Another example with a mix of various language. All you need is an editor that saves in UTF8, most will do. Tested with JWASM/HJWASM.

Code: [Select]
.386

.MODEL FLAT, C
option casemap:none

CP_UTF8 equ 65001
MB_OK equ 0
NULL equ 0
option dllimport:<kernel32.dll>
MultiByteToWideChar PROTO STDCALL :DWORD,:DWORD,:DWORD,:DWORD,:DWORD,:DWORD
ExitProcess   proto :dword
option dllimport:<user32.dll>
MessageBoxW PROTO STDCALL :DWORD,:DWORD,:DWORD,:DWORD

.data


sKorean db "Korean: 한자"," "
sJapanese db "Japanese: 漢字"," "
sChinese db "Chinese: 汉字"," "
sRussian db "Russian: Прощай", 0,0
sCaption dw "L","a","n","g","u","a","g","e"," ","S","a","l","a","d",0,0

.data?
myBuffer      db 256 dup(?)
   
.code
     
start proc
invoke MultiByteToWideChar, CP_UTF8, 0, offset sKorean, -1, offset myBuffer, 256
invoke MessageBoxW, NULL, addr myBuffer, addr sCaption, MB_OK
invoke  ExitProcess, 0
ret
start endp

end start

TWell

  • Member
  • ****
  • Posts: 748
Re: Re: How to generate an Unicode string under MASM 6.15?
« Reply #2 on: May 06, 2017, 02:58:51 AM »
W0LF,
npp is defaulted to UTF8 and in your examples was cyrillic text, so was it really ANSI8 text with KOI8 or Windows cp 1251 ?
The link of picture i wasn't able to see cyrillic text, so do i have to buy better eyeglasses or just more beer :biggrin:

Others:
jwasm and others should accept the fact that UTF-8 is default in source files in these days, as comments needs local language.
How about to just warn about the BOM ?

When we see a real UNICODE capable assembler ?
Have to wait another 20 years ?

ml[64] is just a vintage product, a barrier for further development ;)

jj2007

  • Member
  • *****
  • Posts: 7740
  • Assembler is fun ;-)
    • MasmBasic
Re: Re: How to generate an Unicode string under MASM 6.15?
« Reply #3 on: May 06, 2017, 04:45:25 AM »
My code works even without __UNICODE__ with russian symbols.

It works with ANSI if your machine's codepage is cyrillic.

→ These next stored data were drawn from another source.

EAM (force field) gives face-centered cubic Ti a cell volume per atom of 17.9 Å3/atom. Experiment gives Ti (P63/mmc) a volume of 17.66 Å³/atom (diffraction).

PET-OMat-S+D3(BJ) (machine-learned potential) gives C$_2$H$_{12}$Ga$_2$N$_2$ (P2$_1$/c) a cell volume per atom of 9.6 Å3/atom.

r2SCAN+rVV10 predicts that C$_{18}$H$_{10}$Br$_2$N$_2$O$_4$ (P2$_1$/c) has a cell volume per atom of 10.9 Å3/atom. Measurements on it find a volume of 11.16 Å³/atom (300 K, diffraction).

PET-MAD-S 1.6 (machine-learned potential) predicts that Ag$_2$CdSiS$_2$Se$_2$ (C2) (ε$_{biax}$ = +0.8% in the (001) plane) has a cell volume per atom of 24.0 Å3/atom.

MS2 gives Ba$_2$TlPCl$_2$ (P$\bar{6}$m2) a cell volume per atom of 34.7 Å3/atom.

r²SCAN gives LaSH (P-6m2) a cell volume per atom of 18.3 Å3/atom.

SevenNet-0 (machine-learned potential) predicts that Li$_4$Pb$_2$S$_5$O (Cm) has a cell volume per atom of 21.1 Å3/atom.

PET-OMat-S (machine-learned potential) gives U$_2$Rh$_2$Sn (P4/mbm) a cell volume per atom of 20.7 Å3/atom.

My example works on all machines because it uses UTF-8.

newrobert

  • Regular Member
  • *
  • Posts: 38
Re: Re: How to generate an Unicode string under MASM 6.15?
« Reply #4 on: May 06, 2017, 10:59:03 AM »
W0LF,
npp is defaulted to UTF8 and in your examples was cyrillic text, so was it really ANSI8 text with KOI8 or Windows cp 1251 ?
The link of picture i wasn't able to see cyrillic text, so do i have to buy better eyeglasses or just more beer :biggrin:

Others:
jwasm and others should accept the fact that UTF-8 is default in source files in these days, as comments needs local language.
How about to just warn about the BOM ?

When we see a real UNICODE capable assembler ?
Have to wait another 20 years ?

ml[64] is just a vintage product, a barrier for further development ;)

20 years too long.

jj2007

  • Member
  • *****
  • Posts: 7740
  • Assembler is fun ;-)
    • MasmBasic
Re: Re: How to generate an Unicode string under MASM 6.15?
« Reply #5 on: May 06, 2017, 11:41:02 AM »
jwasm and others should accept the fact that UTF-8 is default in source files in these days, as comments needs local language.
How about to just warn about the BOM ?

My examples above work because all Masm-compatible assemblers accept UTF-8. Open the attached *.asm source in a hex editor and check yourself.

Code: [Select]
.data
sCaption db "Заголовок", 0
sText db "Текст на русском!", 0

Btw it builds also with qEditor, although it looks like garbage. In RichMasm you can actually read the Russian text, and you can save edits.

aw27

  • Member
  • ****
  • Posts: 852
  • Let's Make ASM Great Again!
Re: Re: How to generate an Unicode string under MASM 6.15?
« Reply #6 on: May 06, 2017, 05:00:38 PM »
My examples above work because all Masm-compatible assemblers accept UTF-8.
The assemblers simply don't know, they believe they are dealing with ASCII and it works in almost every case. If the UTF8 file has a BOM, it will be enough for the assembler to reject the file as not good.

hutch--

  • Administrator
  • Member
  • ******
  • Posts: 4925
  • Mnemonic Driven API Grinder
    • The MASM32 SDK
Re: Re: How to generate an Unicode string under MASM 6.15?
« Reply #7 on: May 06, 2017, 06:12:58 PM »
 :biggrin:

> Btw it builds also with qEditor, although it looks like garbage.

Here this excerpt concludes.